DORA would establish public-drinking areas in Canal Winchester
Imagine buying a beer at a business in historic downtown Canal Winchester, then taking it with you to enjoy at the Labor Day Festival, Blues & Ribfest or other events.
Canal Winchester City Council is discussing the idea of creating a Designated Outdoor Refreshment Area (DORA), which are seen by many as economic-development drivers used to attract shoppers or diners.
Ohio lawmakers first approved DORAs in 2015, and since then, they've been created by municipalities in nearly 20 counties, including Delaware, Grove City, Hilliard, Lancaster, Marys-ville, Powell and Worthington in central Ohio, according to the Ohio Department of Commerce.
"I think it would be a great fit for our downtown area," said Councilman Pat Lynch, who initiated the discussion at council's May 18 work session. "Since the laws have changed, I thought, 'Hey, let's bring this to Canal Winchester.' I've talked to business owners, and they love the idea."
Initially, only municipalities with a population of more than 35,000 were permitted to establish a DORA. However, that changed in 2017, with cities of 35,000 or fewer residents being allowed to create one DORA.

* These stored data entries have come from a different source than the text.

First-principles data

With PET-OMat-S (machine-learned potential), we obtain for a neutral N vacancy (site 1 of 2) in Hf5CN4 (space group R-3m) (30-atom cell, from the pure elements) a defect formation energy of 3.39 eV.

| Compound | Symmetry | Method | Result |
|---|---|---|---|
| V5CuK4O15Cl | P4, tetragonal | r2SCAN | total magnetic moment per atom 0.04 μB/atom |
| ZnCd2Te2Se | Cmc2_1, orthorhombic | r2SCAN+SOC | intrinsic a-axis thermopower at 600 K -658 uV/K; intrinsic a-axis thermopower at 900 K -471 uV/K; thermopower S (undoped, b direction, 600 K) -750 uV/K; thermopower S (undoped, b direction, 900 K) -497 uV/K; undoped thermopower at 600 K with ∇T along c -852 uV/K; undoped thermopower at 900 K with ∇T along c -553 uV/K |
DFT results

* magnesium metasilicate post-perovskite (Cmcm), Cr_Si, Cr doping level: 8.33%: r²SCAN-L (remark: doubtful) calculated largest spacing between adjacent energy levels near the Fermi level 1.252 eV [experiment: undoped MgSiO3 (enstatite, Pbca): band gap 8.8 eV (300 K, normal-incidence specular reflectance)]
* CdCl2-type cobalt(II) chloride, 2D sheet, number of layers: 1: GW (G0W0@r²SCAN) calculated energy gap 4.78 eV [experiment: CoCl2 (R-3m): band gap 3.9 eV (film, 1 layer, scanning tunnelling spectroscopy at low temperature)]
* MgIn₂Ga₂ (P4/mbm): HSE06 hybrid DFT (remark: doubtful: it includes the strain energy of another functional's geometry) heat of formation 0.00 eV/atom
* Cu3Ga3Se2Te4 (C2): r2SCAN meta-GGA lattice parameter a 35.56 angstrom, unit cell dimension b 5.906 angstrom, lattice parameter c 5.890 angstrom, lattice parameter β (conventional cell) 99.28 deg
* AgSn5 (Cmmm): MS-B86bl mean density of states in a window of roughly ±0.2 eV centred on EF 0.478 states/eV per atom
* Ga₄Al₃Sb₇ (R3), Cd_Ga (site 2 of 2), 1-in-8 replacement: SOGGA substitution energy 0.73 eV
* Ti₂ZnN (P6₃/mmc): DFT-LDA mean density of states in a window of roughly ±0.4 eV centred on EF 0.569 states/eV per atom
* zircon scandium vanadate, Zn_V, 1-in-6 replacement: r2SCAN meta-GGA substitution energy 10.67 eV
* CeNi₉Si₂ (I4₁/amd): r²SCAN+rVV10 mean density of states in a window of roughly ±0.4 eV centred on EF 1.061 states/eV per atom
* Cd₃SnSe₄ (P4/mmm): BEEF-vdW mean density of states in a window of roughly ±0.4 eV centred on EF 0.161 states/eV per atom
* CaCu2Al2 (I4/mmm), Ga substituting for Al, 1 in 10: HISS mean density of states in a window of roughly ±0.4 eV centred on EF 0.369 states/eV per atom
* MgCuZn2Se4 (I-42m): PET-OMat-S (machine-learned potential) bulk modulus B 54 GPa
* Hf₅Sb₃ (Fmmm), V_Hf[0] (11-fold site), 32-atom cell, Hf-rich growth conditions: PET-OMAD-S (machine-learned potential) defect formation energy 1.84 eV
* Sr2In2Bi2As (C2/m), neutral As vacancy, 28-atom cell, from the pure elements: SCAN+rVV10 (remark: doubtful: it includes the strain energy of another functional's geometry) defect formation energy 1.84 eV
* Ti₆WAl₅ (Cmmm): r2SCAN meta-GGA heat of formation -0.36 eV/atom
* ordered Cd₀.₄Zn₀.₆S (100) surface (C2), film thickness 4.4 Å: DFT (PBEsol) calculated minimum direct band gap 1.260 eV
* YNi₁₁Si (C2/m): SOGGA mean density of states in a window of roughly ±0.4 eV centred on EF 1.572 states/eV per atom, degree of spin polarisation around EF -16.56 %, max. atomic spin moment ms 0.210 Bohr magnetons
* TiGe2 (P6222): DFT (PBEsol) volume 15.5 Å3/atom [experiment: TiGe2 (Fddd): volume 15.97 Å³/atom (diffraction)]
* ScBN₂ (11-20) surface (P3m1), film thickness 6.1 Å: vdW-DF-cx E_vac − E_CBM 1.20 eV
* ZrVGe (I4/mmm): r2SCAN meta-GGA heat of formation -0.74 eV/atom
* CrFe₄Ir (F-43m): HSE06 hybrid DFT (remark: doubtful) max. atomic spin moment ms 3.647 Bohr magnetons
* Zr₆NbRh₅ (C2/m): r2SCAN meta-GGA mean density of states in a window of roughly ±0.4 eV centred on EF 0.716 states/eV per atom
* Zr₅Te₄ (101) surface (I4/m), film thickness 7.2 Å: HSE06 hybrid DFT calculated energy gap 0.00 eV
* magnesium nitride (Mg₃N₂) (Ia-3), Se_Mg, 1-in-24 replacement: HSE06 hybrid DFT substitution energy 4.71 eV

Canal Winchester's population was about 8,600 in 2018, according to U.S. Census Bureau Estimates.
Lucas Haire, the city's development director, told council members the DORA can be up to 150 adjoining acres in size and must include at least four establishments permitted to sell alcohol.
"We would easily meet both of those requirements and encompass most of the Old Town areas that are commercial areas there," he said.

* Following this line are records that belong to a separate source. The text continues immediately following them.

* CNb (space group P6_3/mmc): GGA-PBEsol electronic density of states near the Fermi level (within about 0.2 eV) 0.508 states/eV per atom, Fermi velocity averaged over the Fermi surface 4.136 10⁵ m/s
* B2FePd (space group Amm2): DFT-LDA heat of formation -0.19 eV/atom
* K3P (space group P6_3/mmc): DFT-LDA calculated band-gap energy 0.16 eV
* Co3Hf (space group R-3m): r2SCAN meta-GGA volume per atom 12.8 Å^3/atom
* spinel Ni2O4Zn: DFT-LDA (remark: doubtful: it includes the strain energy of another functional's geometry) heat of formation -1.23 eV/atom
* PbTiO4 (space group Cmmm), +1.2% biaxial strain in the (001) plane: DFT-LDA maximum first-shell bond length around titanium 1.973 angstrom, lattice strain perpendicular to the (001) planes -0.838 %
* HfO6Sr2Ti (space group Pmm2), under biaxial strain of +3% in the (100) plane: PET-OMat-S (machine-learned potential) volume per atom 13.9 Å^3/atom
* AlB3N3P (space group Cm): GGA-PBE (remark: doubtful: it includes the strain energy of another functional's geometry) heat of formation -0.62 eV/atom
* Li6NBr3 (space group Fm-3m), at 12 GPa: SevenNet-0 (machine-learned potential) (remark: without LO-TO splitting) highest phonon wavenumber at q = 0 (without LO–TO splitting) 793 cm⁻¹
* MgPb (space group P6_3/mmc): GGA-PBEsol mass per unit volume 6.999 g/cc, nearest-neighbor distance averaged over all atoms 3.036 angstrom, lattice parameter a 4.577 angstrom, lattice constant c 6.054 angstrom, average distance from the Mg site to its 8 nearest neighbors 3.041 angstrom
* Pb3HfTi2O9 (space group P4mm): GGA-PBE lattice parameter a 3.916 angstrom, mass per unit volume 8.048 g/cc, nearest-neighbor distance averaged over all atoms 2.034 angstrom
* CaCl2 (space group R-3m): HSE06@PBE calculated lowest direct band-gap energy E_dir 6.870 eV; vs lab value: CaCl2 (Pnnm): band gap = 10.5 eV (single crystal, XPS and quantum yield)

Computed values

1. monoclinic C4H5CdClN2O3 (space group P2_1/c): hybrid DFT (HSE06) computed band-gap energy 5.35 eV
2. Rb6PaO6 (space group R-3): DFT (r2SCAN) Vzz(Rb) -10.5 ×10²¹ V/m², EFG asymmetry parameter η at the Rb site 0.79, Rb quadrupolar coupling magnitude 33.7 MHz, highest ν_NQR(Rb) 18.5 MHz, Vzz(O) 3.54 ×10²¹ V/m², EFG asymmetry parameter η at the O site 0.19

Simulation summary

- W5Mo (#123), (101) facet, 12.0 Å thick: MS0 average DOS within approximately ±0.2 eV of the Fermi level 0.676 states/eV per atom
- Rh2Sn3 (P63/mmc), (11-20) surface, 8.3 Å film: HSE12s average DOS within approximately ±0.2 eV of the Fermi level 0.445 states/eV per atom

Simulation summary

Crystal & Symmetry & Case & Theory & Remark & Result & experiment \\
\hline
C16H4Cl4N4 & P-1 & +1% biaxial strain in the (001) plane, other dimensions held & rVV10 & - & E_strain 0.343 meV atom⁻¹; mean biaxial stress (tension positive) 0.436 GPa & - \\
Ir6TaW & P-6m2 & +1% biaxial strain in the (0001) plane & SevenNet-0 (machine-learned potential) & - & atomic volume 15.2 Å3/atom & - \\
Co4Ta & I4/m & - & r2SCAN meta-GGA & - & density of electronic states g(E) within roughly 0.2 eV on either side of the Fermi level 0.798 states/eV per atom; electron spin polarization in an energy window around EF -51.17 %; largest local magnetic moment (spin contribution) 1.596 μ_B & - \\
O6Sc2TiV & R3 & - & HSE06 hybrid DFT & not the ground state & net magnetic moment μ 0.30 μB per atom & - \\
In2O4Sr & C2/m & on the lattice of SrBi2O4 & GW (G0W0@r²SCAN) & - & calculated E_gap 1.87 eV & unstrained In2O4Sr (tunnel structure, Pnma): band gap 3.6 eV \\
TaNbCN & R-3m & +3.6% uniaxial strain along [0001] & TPSS & - & density of electronic states g(E) within roughly 0.2 eV on either side of the Fermi level 0.288 states/eV per atom & - \\
SrSc2O4 & Ama2 & - & SevenNet-l3i5+D3(BJ) (machine-learned potential) & - & lowest optical phonon frequency at Γ (imaginary shown as negative) -49.99 1/cm & - \\
PdS2Se4V2 & C2/m & - & r²SCAN+D3(BJ) & - & atomic volume 19.1 Å3/atom & - \\
IrSnZr & P-62m & - & r2SCAN meta-GGA & - & density of electronic states g(E) within roughly 0.2 eV on either side of the Fermi level 0.179 states/eV per atom & - \\
Bi2Te3 & Fmm2 & - & rev-vdW-DF2 & - & atomic volume 35.8 Å3/atom & Bi2Te3 (R-3m): volume 33.87 Å³/atom (diffraction) \\
Au3Co4CuNi2Pt6 & P1 & - & DFT (PBEsol) & - & density of electronic states g(E) within roughly 0.4 eV on either side of the Fermi level 0.961 states/eV per atom; electron spin polarization in an energy window around EF -53.02 %; largest local magnetic moment (spin contribution) 1.933 μ_B & - \\
NbRu6Si5 & Cmmm & - & HSE03 & - & calculated E_gap 0.00 eV & - \\
AgCoLa2 & P4/mmm & - & PET-OMat-S (machine-learned potential) & - & atomic volume 24.7 Å3/atom & - \\
KH2PO3Se & Cm & - & mBJ & - & electron effective mass m* 0.87 m_0 & - \\
La2AsSe & Fmmm & - & HSE06 hybrid DFT & - & calculated E_gap 0.00 eV & - \\
AgAl3Eu & I4mm & - & r2SCAN meta-GGA & - & net magnetic moment μ 1.39 μB per atom & - \\
O8Pt3 & R-3 & -1% biaxial strain in the (0001) plane & DFT-LDA & - & density of electronic states g(E) within roughly 0.4 eV on either side of the Fermi level 0.594 states/eV per atom; E_strain 2.024 meV atom⁻¹; mean biaxial stress (tension positive) -3.571 GPa & - \\
C12H16CdN2S8 & C2/m & - & r²SCAN+D3(BJ) & - & atomic volume 13.6 Å3/atom & - \\
tetragonal scheelite BiO4V & - & - & MS-PBEl & doubtful: it includes the strain energy of another functional's geometry & ΔEf -1.84 eV atom⁻¹ & - \\
Cr2GaN & R-3m & - & DFT (PBEsol) & - & atomic volume 10.9 Å3/atom & - \\
FeS6V2 & C2/m & +2% uniaxial strain along [010] & r²SCAN+D3(BJ) & - & density of electronic states g(E) within roughly 0.2 eV on either side of the Fermi level 0.315 states/eV per atom; E_strain 1.694 meV atom⁻¹; uniaxial stress (+ tensile, − compressive) 1.998 GPa & - \\
F6HoKRb2 & I4/m & - & HSE06 hybrid DFT & - & net magnetic moment μ 0.40 μB per atom & - \\
CdCu2Sc4Zn & R-3m & +1.5% biaxial strain in the (0001) plane & r²SCAN+D3(BJ)-ATM & - & atomic volume 18.7 Å3/atom & - \\
Cr3Cu2S8Ta & R-3m & spins up-up-down & DFT (PBEsol) & - & average nearest-neighbour interatomic distance 2.266 Å & - \\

Municipalities are required to put together a plan that outlines the DORA's hours of operation. Posted signs would be required to designate the DORA boundaries.
Also, patrons must drink from a DORA-designated cup, which Haire said has created issues in other communities.
"Some businesses were having trouble getting access to those cups or they were providing alcohol not in the designated cup, in maybe some other plastic cups they had," he said. "So that's the only drawback from communities that we've heard -- if you are doing a specific cup, then make sure you have a supplier that can supply the number that is needed."
Council Vice President Mike Coolman, who also is president of Destination: Canal Winchester, the not-for-profit organization that promotes the city's travel and tourism, said a DORA would align with ideas for future events.
For example, he described "Dining Under the Stars," which would involve putting tables along High Street and inviting restaurants to participate.
A DORA also could allow Blues & Ribfest patrons to take drinks from the beer tent or nearby restaurants to a designated drinking area in front of the main stage.
"(Shade on the Canal) is open during the Blues & Ribfest, Barrel and Boar is open, (Roman's Pizza) is open and Harvest Moon is open, so they are ready to co-mingle with us on this as well as Loose Rail," Coolman said. "So there are five, and that doesn't hurt us because the beer tent will still be the beer tent and that is where people gather and they like to see the entertainment on Waterloo Street or at Stradley Park."
Councilman Bob Clark said a DORA may even increase beer-tent sales.
"A lot of people come up and ask, 'I want to take this beer and go listen to the music,' and I said, 'You can't,' and they walk away and don't buy," Clark said.